Woman: Instead of saying hello, we should say heaveno. Hello gives Satan powers.

–Toronto, Ontario

Overheard by: $ue

Woman: I am talking, and you are farting. That’s nice!

–Balmy Beach, Toronto, Ontario

Overheard by: nfh

Woman #1: Is that a dead seal in the water?
Woman #2: Are you Canadian or just stupid?
Woman #1: I’m Canadian.

–Key West, Florida

Overheard by: uarerude

Lady on cell: And sushi (points at her chihuahua) stops to look for you, but I tell her you're at work and she laughs.

–Tamarama Beach, Australia

Overheard by: GGary

Older lady #1: You know they have a hot stone massage?
Older lady #2: Really?
Older lady #1: Yeah! It sounds really nice.
Older lady #2: Maybe we should get them! Then we can get shirts that say “I got stoned in Miami”
Older lady #1, laughing: We could.
Older lady #2: No, but I actually want to get them and wear that shirt.

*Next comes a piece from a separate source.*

Surrogate-model predictions for materials that may not exist (not calculations)

ML-HSE predicts that Sr3Ac4O9 (R3) has an ε_inf of 3.51.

–Elemis Spa, Miami Beach, Florida

Young woman: I am so not doing that again. One, it’s gross, and two, my legs are killing me.

–Chatham Light Beach, Massachusetts

Overheard by: Antonia

Jersey woman, to seagull: Get away, you lazy sonofabitch! Go find your own food! [to friends] Just like Mexicans.